From my experience, one of the hardest things to wrap my head around when working with Elasticsearch was visualizing how everything fit together. My background is primarily C# and .NET in a very Microsoft world, so I’m used to things like SQL Server, which comes with an excellent exploration and interrogation tool in the form of SQL Server Management studio. When it comes to Elasticsearch though, there seems to be no equiavelent, so I felt particularly blind.

Since starting to use Elasticsearch, I’ve become more and more fond of using the command line, so I’ve started to appreciate its amazing HTTP API more and more, but that initial learning curve was pretty vicious.

Anyway, to bring it back around, my first port of call when I started using Elasticsearch was to find a tool conceptually similar to SQL Server Management Studio. Something I could use to both visualize the storage system (however it worked) and possibly even query it as necessary.

I found Kopf.

Kopf did exactly what I wanted it to do. It provided a nice interface on top of Elasticsearch that helped me visualize how everything was structured and what sort of things I could do. To this day, if I attempt to visualize an Elasticsearch cluster in my head, the pictures that come to mind are of the Kopf interface. I can thank it for my understanding of the cluster, the nodes that make it up and the indexes stored therein, along with the excellent Elasticsearch documentation of course.

Later on I learnt that Kopf didn’t have to be used from the creators demonstration website (which is how I had been using it, connecting from my local machine to our ES ELK cluster), but could in fact be installed as a plugin inside Elasticsearch itself, which was even better, because you could access it from {es-url]}/plugins/_kopf, which was a hell of a lot easier.

Unfortunately, everything changed when the fire nation attacked…
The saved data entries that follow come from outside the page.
formula, space group, case, method, remark, result
CuGaNiPt, P4/nmm, -, PBEsol+SOC, -, N(E) within ~0.2 eV of E_F 0.433 states/eV per atom
AlCu₈, C2/m, -, DFT (LDA), doubtful, N(E) within ~0.2 eV of E_F 0.304 states/eV per atom
Sc2PdCu, P4/mmm, -, DFT-PBEsol, -, N(E) within ~0.2 eV of E_F 0.710 states/eV per atom; average v_F 4.874 10⁵ m/s
B₄Mn, Immm, -, DFT-PBEsol, -, N(E) within ~0.2 eV of E_F 0.155 states/eV per atom; spin polarization ratio near the Fermi energy -13.96 %; largest local magnetic moment (spin contribution) 0.537 Bohr magnetons
IrNiPt, P3m1, at the lattice parameters of PtCoNi, AM05, -, N(E) within ~0.2 eV of E_F 1.605 states/eV per atom
FeIrTa₂V₄, Pm, uniaxially strained by +1% along [010], DFT-HSE06, -, N(E) within ~0.2 eV of E_F 0.422 states/eV per atom
Pb2CrWO6, Fm-3m, -, DFT-PBEsol, -, N(E) within ~0.2 eV of E_F 0.201 states/eV per atom; spin polarization ratio near the Fermi energy -93.53 %; largest local magnetic moment (spin contribution) 2.300 Bohr magnetons
Ru4CoAu4, I4/mmm, -1.2% biaxial strain in the (100) plane, optB88-vdW, -, N(E) within ~0.2 eV of E_F 1.231 states/eV per atom; spin polarization ratio near the Fermi energy -26.18 %; largest local magnetic moment (spin contribution) 1.802 Bohr magnetons
CoIr₃, Pm3̄m, -2.4% equibiaxial strain in (001), SCAN+rVV10, -, N(E) within ~0.2 eV of E_F 1.185 states/eV per atom; average v_F 4.520 10⁵ m/s; strain-induced change in total energy 35.03 meV atom⁻¹; average in-plane stress (tensile positive) -19.08 GPa
C₄Hf₂TaV₃, P3̄m1, at the lattice parameters of Ti₂TaV₃C₄, optB88-vdW+SOC, -, N(E) within ~0.2 eV of E_F 0.485 states/eV per atom; largest local magnetic moment (spin contribution) 0.690 Bohr magnetons; maximum absolute site-resolved orbital moment m_orb 0.002 Bohr magnetons
AsFe₃, Pm3̄n, -, DFT-HSE06, -, N(E) within ~0.2 eV of E_F 0.172 states/eV per atom; spin polarization ratio near the Fermi energy -71.74 %; largest local magnetic moment (spin contribution) 3.151 Bohr magnetons; E − E(Pm3̄m) 36.21 meV atom⁻¹
HfMoS₆Sn, P3m1, at 2 GPa, OFR2, -, N(E) within ~0.2 eV of E_F 0.200 states/eV per atom
Mo₅NiPtTi, Pmm2, -, DFT-PBEsol, -, N(E) within ~0.2 eV of E_F 1.144 states/eV per atom
AuBaGaZn₂, I4mm, -, DFT-r2SCAN, -, N(E) within ~0.2 eV of E_F 0.503 states/eV per atom; Hill-averaged shear modulus G_H 15.56 GPa; E_VRH 42.97 GPa; second-order elastic constant C11 107.2 GPa; second-order elastic constant C12 21.19 GPa; second-order elastic constant C13 51.61 GPa
Ca₂HgMgSb₄, I4̄m2, -, DFT-PBEsol, "doubtful: the k-mesh, or the interpolation on it, may be too coarse", N(E) within ~0.2 eV of E_F 0.158 states/eV per atom
XeF2, Fm-3m, -, HSE06+D3(BJ), "doubtful: a missing or small moment may come from starting with too little spin, or none", N(E) within ~0.2 eV of E_F 1.741 states/eV per atom; average v_F 2.096 10⁵ m/s
NiSe₄Y₅, I4/m, "(001)-plane biaxial strain: +2.4%, cell clamped out of plane", HISS, -, N(E) within ~0.2 eV of E_F 0.579 states/eV per atom; strain-induced change in total energy 13.49 meV atom⁻¹; average in-plane stress (tensile positive) 3.418 GPa
AuBaMg, P6̄2m, uniaxially strained by +1.5% along [112̄0], DFT-r2SCAN, "doubtful: the cells may differ in a second way, such as a distortion that only some of them made, so their differences needn't come from the stated change", N(E) within ~0.2 eV of E_F 0.705 states/eV per atom
CdTa₂, Fmmm, -, SG4, -, N(E) within ~0.2 eV of E_F 0.708 states/eV per atom; average v_F 4.430 10⁵ m/s; Hill-averaged shear modulus G_H 66.42 GPa; E_VRH 174.8 GPa; Poisson's ratio (Voigt–Reuss–Hill average) 0.316; polycrystalline longitudinal elastic wave velocity v_l 4.153 km s⁻¹
Fe6PtPd, Fm-3m, -, WC, -, N(E) within ~0.2 eV of E_F 1.054 states/eV per atom; spin polarization ratio near the Fermi energy -66.92 %; largest local magnetic moment (spin contribution) 2.687 Bohr magnetons
Au₃In₂Pd₃, Pmmm, "[001] axis strained by -1.5%, remaining dimensions unchanged", TASK, "doubtful: the k-mesh, or the interpolation on it, may be too coarse", N(E) within ~0.2 eV of E_F 0.336 states/eV per atom
AgIn₄LiSn₂Sr₂, Amm2, -, DFT-PBEsol, -, N(E) within ~0.2 eV of E_F 0.210 states/eV per atom
Nb₃Ru, Pm3̄n, uniaxially strained by -0.5% along [111], r2SCAN+rVV10, -, N(E) within ~0.2 eV of E_F 0.662 states/eV per atom; strain-induced change in total energy 0.217 meV atom⁻¹; longitudinal stress in uniaxial tension (+) or compression (−) -0.828 GPa
Al₂IrMn₂PtZn₂, P4̄m2, -, DFT (LDA), -, N(E) within ~0.2 eV of E_F 0.276 states/eV per atom; spin polarization ratio near the Fermi energy 43.41 %; largest local magnetic moment (spin contribution) 3.319 Bohr magnetons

No wait, that’s not right.

Everything changed when Elasticsearch 5 was released.

I’m The Juggernaut

Elasticsearch 5 deprecated site plugins. No more site plugins meant no more Kopf, or at least no more Kopf hosted within Elasticsearch. This made me sad, obviously, but I could still use the standalone site, so it wasn’t the end of the world.

My memory of the next bit is a little bit fuzzy, but I think even the standalone site stopped working properly when connecting to Elasticsearch 5. The creator of Kopf was no longer maintaining the project either, so it was unlikely that the problems would be solved.

I was basically blind.

Enter Cerebro.

No bones about it, Cerebro IS Kopf. It’s made by the same guy and is still being actively developed. Its pretty much a standalone Kopf (i.e. built in web server), and any differences between the two (other than some cosmetic stuff and the capability to easily save multiple Elasticsearch addresses) are lost on me.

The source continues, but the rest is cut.